READING PASSAGE:
┌──
Kate: Yeah. Fantastic. Okay. So you spent these two years, super thoughtful, got all of your PR, your client journey, got all of your licensing in place. Everything's ready to go. You hit the ground running day one. And then what does it look like?


Jess: Oh my gosh, it was wild. So I used to do a lot of speaking at financial advisor conferences actually globally, which was an amazing role. and so I landed from a conference that I'd been speaking at, in New Zealand on Friday night, Saturday morning, I got up and we did a photo shoot for all of the, the photos for our website and, all our videos for the website. Monday morning at  9:30, I had my first client meeting.


Kate: Wow!


Jess: Yeah. So when I say it was like a really intense period, it was a really intense period. But yet we had, because, what was interesting was these people who came to our focus groups cause we held a number of them over that period. The intention really was not to have them come on as members. We didn't want to sell to them. That wasn't really what it was about, but what ended up happening was people were really interested in what we were doing and learning more and understanding, Oh, I think I could benefit from advice that looks like this. And of course, because they gave us their insights and input, which we took on board. We were the first people that they called when they were ready to get advice. And so, because we had 10 members ready to go when we opened the doors, what we explained to them was, you know, you need to understand  that you are helping us build the Fox and Hare journey.
└──
Use the interview with Jess above to answer these questions.
1. How many years does Kate say Jess spent getting everything in place?
2. On what day and at what time did Jess have her first client meeting?
3. How many members were ready to go when the doors opened?

MATERIAL SHOWN:
┌──
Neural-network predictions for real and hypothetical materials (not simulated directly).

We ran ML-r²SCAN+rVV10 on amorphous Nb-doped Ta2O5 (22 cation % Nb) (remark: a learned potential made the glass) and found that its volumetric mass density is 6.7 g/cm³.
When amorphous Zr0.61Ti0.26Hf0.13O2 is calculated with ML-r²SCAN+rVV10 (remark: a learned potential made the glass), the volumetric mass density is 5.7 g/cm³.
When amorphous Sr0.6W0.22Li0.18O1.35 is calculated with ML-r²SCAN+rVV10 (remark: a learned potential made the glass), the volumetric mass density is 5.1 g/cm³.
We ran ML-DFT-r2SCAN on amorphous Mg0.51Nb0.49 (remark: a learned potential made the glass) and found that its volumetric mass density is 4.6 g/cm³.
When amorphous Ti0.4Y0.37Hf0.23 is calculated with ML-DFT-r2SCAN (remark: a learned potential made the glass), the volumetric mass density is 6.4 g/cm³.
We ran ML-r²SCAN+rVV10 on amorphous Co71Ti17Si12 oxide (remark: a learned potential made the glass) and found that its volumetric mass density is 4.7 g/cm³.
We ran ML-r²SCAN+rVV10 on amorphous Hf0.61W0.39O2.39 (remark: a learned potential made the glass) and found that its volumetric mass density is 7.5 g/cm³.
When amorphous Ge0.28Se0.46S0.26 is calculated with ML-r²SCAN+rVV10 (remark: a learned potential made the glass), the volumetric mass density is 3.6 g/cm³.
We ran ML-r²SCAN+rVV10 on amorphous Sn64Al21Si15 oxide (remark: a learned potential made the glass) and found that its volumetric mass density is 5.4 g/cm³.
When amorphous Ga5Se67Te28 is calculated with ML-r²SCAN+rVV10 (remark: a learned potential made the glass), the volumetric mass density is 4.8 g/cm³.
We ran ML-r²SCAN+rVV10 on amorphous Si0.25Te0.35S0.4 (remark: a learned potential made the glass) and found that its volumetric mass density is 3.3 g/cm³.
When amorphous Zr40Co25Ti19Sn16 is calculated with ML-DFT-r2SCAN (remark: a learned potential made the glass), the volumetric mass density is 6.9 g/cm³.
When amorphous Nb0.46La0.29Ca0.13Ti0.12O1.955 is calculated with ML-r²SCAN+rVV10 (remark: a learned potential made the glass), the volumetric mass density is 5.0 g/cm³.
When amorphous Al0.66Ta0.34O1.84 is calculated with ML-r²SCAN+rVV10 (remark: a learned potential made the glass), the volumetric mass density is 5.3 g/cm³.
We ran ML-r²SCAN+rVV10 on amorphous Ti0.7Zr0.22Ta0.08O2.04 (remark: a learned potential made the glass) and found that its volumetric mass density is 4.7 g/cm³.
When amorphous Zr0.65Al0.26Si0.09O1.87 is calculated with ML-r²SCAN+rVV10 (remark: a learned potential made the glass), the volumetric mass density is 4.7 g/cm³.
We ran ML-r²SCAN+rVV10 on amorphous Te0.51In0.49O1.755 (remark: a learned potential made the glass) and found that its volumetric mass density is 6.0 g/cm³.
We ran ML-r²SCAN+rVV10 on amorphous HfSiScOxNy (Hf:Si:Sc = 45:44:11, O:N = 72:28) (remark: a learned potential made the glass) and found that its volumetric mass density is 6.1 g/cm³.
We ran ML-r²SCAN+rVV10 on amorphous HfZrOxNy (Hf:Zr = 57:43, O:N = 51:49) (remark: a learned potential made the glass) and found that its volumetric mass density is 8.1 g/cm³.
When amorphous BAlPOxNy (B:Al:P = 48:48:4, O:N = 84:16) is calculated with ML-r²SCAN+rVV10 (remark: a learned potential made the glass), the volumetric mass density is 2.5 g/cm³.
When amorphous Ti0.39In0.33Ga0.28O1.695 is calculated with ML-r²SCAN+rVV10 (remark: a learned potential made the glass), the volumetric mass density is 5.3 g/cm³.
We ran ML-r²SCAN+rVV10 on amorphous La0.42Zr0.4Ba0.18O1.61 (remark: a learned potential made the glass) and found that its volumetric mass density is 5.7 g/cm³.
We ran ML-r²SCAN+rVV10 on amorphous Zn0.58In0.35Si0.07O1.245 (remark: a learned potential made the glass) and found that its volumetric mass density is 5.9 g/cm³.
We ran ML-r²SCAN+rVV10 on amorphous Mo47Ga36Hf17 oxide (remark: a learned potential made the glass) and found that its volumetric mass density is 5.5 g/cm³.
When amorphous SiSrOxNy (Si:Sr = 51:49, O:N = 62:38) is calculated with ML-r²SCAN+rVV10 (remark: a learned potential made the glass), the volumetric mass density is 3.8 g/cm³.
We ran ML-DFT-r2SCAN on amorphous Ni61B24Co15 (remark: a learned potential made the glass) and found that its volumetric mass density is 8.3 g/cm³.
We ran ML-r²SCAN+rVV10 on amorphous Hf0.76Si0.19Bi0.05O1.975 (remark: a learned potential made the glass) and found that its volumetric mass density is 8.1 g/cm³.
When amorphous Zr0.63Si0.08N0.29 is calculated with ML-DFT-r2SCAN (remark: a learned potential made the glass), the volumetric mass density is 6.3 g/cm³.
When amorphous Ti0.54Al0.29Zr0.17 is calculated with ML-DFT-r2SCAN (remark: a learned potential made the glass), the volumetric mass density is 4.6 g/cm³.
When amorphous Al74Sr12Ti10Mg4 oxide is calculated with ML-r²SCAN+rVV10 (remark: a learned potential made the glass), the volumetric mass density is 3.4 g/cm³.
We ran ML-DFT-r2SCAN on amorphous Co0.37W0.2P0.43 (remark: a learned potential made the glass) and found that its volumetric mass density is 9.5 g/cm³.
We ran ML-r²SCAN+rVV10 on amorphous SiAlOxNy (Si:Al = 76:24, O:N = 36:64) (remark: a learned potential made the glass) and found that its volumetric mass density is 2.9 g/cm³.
└──
┌──
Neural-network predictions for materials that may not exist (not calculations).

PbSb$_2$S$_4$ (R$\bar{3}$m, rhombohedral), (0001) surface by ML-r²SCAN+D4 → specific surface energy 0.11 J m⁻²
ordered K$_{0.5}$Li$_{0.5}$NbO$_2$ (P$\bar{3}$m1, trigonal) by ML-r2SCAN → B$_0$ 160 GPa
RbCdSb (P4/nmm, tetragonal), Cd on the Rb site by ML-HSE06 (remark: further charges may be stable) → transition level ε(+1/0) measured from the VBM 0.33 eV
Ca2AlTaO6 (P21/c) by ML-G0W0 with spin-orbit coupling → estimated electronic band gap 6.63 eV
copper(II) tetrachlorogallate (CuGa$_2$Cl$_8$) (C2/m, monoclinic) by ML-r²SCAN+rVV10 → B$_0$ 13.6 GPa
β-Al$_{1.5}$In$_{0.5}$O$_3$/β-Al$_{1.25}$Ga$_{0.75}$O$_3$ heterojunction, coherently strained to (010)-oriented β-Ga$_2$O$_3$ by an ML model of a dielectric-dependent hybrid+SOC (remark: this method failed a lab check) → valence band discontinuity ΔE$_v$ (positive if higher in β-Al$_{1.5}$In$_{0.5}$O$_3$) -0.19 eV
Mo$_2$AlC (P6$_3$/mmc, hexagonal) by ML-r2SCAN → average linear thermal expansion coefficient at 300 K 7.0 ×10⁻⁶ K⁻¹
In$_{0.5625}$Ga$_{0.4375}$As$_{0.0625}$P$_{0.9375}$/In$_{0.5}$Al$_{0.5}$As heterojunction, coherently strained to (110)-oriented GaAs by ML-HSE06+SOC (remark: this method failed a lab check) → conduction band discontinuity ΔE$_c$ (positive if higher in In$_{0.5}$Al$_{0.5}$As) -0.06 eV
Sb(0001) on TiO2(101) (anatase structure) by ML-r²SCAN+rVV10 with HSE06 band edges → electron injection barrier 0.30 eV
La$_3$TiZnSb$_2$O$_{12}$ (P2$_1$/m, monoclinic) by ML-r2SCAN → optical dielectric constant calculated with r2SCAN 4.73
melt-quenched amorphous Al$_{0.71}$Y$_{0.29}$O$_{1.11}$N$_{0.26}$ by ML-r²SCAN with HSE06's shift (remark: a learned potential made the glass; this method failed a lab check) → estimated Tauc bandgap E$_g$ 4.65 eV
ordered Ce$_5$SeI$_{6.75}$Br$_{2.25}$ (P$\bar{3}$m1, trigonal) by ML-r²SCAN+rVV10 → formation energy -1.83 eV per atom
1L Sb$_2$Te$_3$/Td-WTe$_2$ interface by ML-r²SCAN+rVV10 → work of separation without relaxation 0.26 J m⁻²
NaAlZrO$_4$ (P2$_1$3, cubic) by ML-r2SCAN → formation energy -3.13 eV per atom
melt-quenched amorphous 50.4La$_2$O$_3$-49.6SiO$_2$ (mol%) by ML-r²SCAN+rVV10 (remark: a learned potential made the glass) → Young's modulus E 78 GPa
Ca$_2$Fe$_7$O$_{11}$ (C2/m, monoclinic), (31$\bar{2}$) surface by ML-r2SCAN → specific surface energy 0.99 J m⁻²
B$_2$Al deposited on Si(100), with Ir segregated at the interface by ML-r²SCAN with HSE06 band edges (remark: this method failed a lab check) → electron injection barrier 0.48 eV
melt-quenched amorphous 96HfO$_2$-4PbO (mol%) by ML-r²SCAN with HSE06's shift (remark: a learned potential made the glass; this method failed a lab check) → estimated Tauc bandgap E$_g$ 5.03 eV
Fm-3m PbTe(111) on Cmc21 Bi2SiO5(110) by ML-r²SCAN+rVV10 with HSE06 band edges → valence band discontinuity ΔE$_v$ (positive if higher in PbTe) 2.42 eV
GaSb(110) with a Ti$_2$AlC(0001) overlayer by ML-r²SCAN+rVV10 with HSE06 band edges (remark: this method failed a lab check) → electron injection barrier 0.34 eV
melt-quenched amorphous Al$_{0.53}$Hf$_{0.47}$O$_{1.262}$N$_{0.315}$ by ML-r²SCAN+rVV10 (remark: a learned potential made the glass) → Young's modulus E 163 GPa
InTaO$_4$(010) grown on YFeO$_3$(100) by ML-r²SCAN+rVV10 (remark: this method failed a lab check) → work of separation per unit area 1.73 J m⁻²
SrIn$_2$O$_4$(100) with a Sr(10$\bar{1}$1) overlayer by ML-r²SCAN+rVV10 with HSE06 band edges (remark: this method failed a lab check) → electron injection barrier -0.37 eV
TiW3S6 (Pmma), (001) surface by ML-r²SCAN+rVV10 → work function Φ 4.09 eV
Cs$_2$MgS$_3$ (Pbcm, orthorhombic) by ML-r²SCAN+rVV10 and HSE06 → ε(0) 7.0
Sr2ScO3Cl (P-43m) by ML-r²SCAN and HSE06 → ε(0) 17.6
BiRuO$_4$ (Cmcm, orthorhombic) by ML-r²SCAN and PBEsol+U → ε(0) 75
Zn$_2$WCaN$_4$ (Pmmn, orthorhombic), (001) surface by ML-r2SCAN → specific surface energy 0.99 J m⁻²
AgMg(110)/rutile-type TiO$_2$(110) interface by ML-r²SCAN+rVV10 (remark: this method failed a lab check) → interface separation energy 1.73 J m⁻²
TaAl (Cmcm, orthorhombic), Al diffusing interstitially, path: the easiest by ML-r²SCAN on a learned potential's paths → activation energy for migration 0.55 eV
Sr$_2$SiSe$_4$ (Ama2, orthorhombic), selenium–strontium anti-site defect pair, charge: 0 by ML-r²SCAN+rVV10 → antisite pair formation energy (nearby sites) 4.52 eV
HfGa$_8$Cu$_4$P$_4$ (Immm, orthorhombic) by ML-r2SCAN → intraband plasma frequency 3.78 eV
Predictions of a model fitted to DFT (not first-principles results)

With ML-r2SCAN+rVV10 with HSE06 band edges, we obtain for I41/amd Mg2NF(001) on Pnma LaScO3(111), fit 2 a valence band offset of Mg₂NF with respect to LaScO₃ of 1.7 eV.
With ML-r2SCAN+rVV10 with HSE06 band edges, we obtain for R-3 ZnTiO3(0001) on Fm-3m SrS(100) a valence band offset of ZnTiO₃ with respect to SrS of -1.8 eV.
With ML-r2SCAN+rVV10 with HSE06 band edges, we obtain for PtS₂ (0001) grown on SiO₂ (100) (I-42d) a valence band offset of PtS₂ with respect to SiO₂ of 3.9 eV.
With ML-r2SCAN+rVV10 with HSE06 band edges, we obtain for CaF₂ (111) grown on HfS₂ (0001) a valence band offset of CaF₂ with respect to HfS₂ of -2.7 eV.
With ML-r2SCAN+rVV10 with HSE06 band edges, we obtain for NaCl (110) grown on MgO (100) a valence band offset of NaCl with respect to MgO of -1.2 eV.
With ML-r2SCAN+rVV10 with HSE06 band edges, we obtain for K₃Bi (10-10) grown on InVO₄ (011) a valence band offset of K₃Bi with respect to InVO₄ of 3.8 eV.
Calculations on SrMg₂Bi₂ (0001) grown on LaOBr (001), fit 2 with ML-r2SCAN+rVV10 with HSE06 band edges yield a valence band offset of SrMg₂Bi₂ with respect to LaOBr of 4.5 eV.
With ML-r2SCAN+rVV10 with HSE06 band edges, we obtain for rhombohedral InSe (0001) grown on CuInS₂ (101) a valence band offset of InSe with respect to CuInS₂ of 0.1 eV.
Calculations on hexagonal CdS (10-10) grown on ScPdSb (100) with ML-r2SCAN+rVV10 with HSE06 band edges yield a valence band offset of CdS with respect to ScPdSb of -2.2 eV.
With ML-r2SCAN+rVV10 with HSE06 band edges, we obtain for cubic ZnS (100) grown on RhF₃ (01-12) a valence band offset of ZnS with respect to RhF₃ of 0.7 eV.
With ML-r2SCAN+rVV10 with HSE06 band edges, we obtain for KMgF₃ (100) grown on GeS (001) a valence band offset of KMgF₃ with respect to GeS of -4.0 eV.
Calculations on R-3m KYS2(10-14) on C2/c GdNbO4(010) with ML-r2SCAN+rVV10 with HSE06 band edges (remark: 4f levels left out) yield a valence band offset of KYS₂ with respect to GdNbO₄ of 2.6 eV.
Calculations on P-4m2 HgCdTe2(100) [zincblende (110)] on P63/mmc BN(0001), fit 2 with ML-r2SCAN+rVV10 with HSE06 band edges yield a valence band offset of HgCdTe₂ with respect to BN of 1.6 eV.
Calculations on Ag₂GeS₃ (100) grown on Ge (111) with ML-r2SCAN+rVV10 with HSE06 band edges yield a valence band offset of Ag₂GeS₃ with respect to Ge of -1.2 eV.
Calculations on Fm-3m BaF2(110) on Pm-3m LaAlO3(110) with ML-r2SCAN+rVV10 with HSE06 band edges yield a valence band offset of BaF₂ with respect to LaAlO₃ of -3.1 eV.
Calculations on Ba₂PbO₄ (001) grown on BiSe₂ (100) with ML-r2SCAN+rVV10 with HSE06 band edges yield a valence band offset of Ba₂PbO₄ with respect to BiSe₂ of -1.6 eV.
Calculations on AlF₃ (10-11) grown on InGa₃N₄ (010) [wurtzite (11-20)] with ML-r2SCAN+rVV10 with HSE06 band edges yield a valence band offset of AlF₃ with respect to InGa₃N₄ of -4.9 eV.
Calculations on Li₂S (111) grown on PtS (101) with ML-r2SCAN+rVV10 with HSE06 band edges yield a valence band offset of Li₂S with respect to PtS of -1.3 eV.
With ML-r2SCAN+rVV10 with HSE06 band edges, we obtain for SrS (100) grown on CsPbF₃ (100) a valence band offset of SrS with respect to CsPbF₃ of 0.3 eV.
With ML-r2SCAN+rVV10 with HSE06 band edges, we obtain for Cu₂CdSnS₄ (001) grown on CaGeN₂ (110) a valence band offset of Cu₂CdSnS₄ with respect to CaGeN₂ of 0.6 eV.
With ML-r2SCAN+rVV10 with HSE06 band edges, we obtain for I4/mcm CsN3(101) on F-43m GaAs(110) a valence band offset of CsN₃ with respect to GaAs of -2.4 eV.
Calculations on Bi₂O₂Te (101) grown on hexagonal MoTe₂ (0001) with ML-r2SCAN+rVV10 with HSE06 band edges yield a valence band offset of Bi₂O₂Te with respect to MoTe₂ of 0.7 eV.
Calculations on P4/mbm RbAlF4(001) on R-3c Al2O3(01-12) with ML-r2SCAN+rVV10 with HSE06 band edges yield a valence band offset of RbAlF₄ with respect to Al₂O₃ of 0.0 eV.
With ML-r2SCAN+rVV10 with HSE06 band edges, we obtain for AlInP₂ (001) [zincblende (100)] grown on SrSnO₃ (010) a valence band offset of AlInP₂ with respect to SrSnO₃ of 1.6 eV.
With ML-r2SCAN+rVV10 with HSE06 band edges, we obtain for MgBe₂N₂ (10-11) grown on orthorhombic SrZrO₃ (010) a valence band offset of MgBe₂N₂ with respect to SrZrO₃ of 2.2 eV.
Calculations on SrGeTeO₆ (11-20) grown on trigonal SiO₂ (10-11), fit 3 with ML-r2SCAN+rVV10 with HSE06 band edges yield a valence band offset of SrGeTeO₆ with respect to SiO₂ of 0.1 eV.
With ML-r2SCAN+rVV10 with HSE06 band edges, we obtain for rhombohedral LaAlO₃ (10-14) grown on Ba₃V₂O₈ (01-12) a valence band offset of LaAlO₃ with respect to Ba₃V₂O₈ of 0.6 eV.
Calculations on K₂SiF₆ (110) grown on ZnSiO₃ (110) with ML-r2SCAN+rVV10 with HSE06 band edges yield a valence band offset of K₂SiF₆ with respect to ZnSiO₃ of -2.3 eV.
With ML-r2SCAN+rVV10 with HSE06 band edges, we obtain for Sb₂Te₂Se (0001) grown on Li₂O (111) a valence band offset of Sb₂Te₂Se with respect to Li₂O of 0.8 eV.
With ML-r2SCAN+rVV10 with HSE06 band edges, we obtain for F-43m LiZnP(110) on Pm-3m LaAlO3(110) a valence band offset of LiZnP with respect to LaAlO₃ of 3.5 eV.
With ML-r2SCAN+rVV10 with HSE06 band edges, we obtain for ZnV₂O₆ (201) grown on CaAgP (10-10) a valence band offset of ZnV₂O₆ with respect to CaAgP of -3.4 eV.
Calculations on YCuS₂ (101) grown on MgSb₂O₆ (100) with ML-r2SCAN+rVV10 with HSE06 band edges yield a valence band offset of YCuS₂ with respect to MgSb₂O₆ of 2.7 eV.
└──
REPLY:
1. She says Jess spent two years.
2. It was on Monday morning at 9:30.
3. There were 10 members ready to go.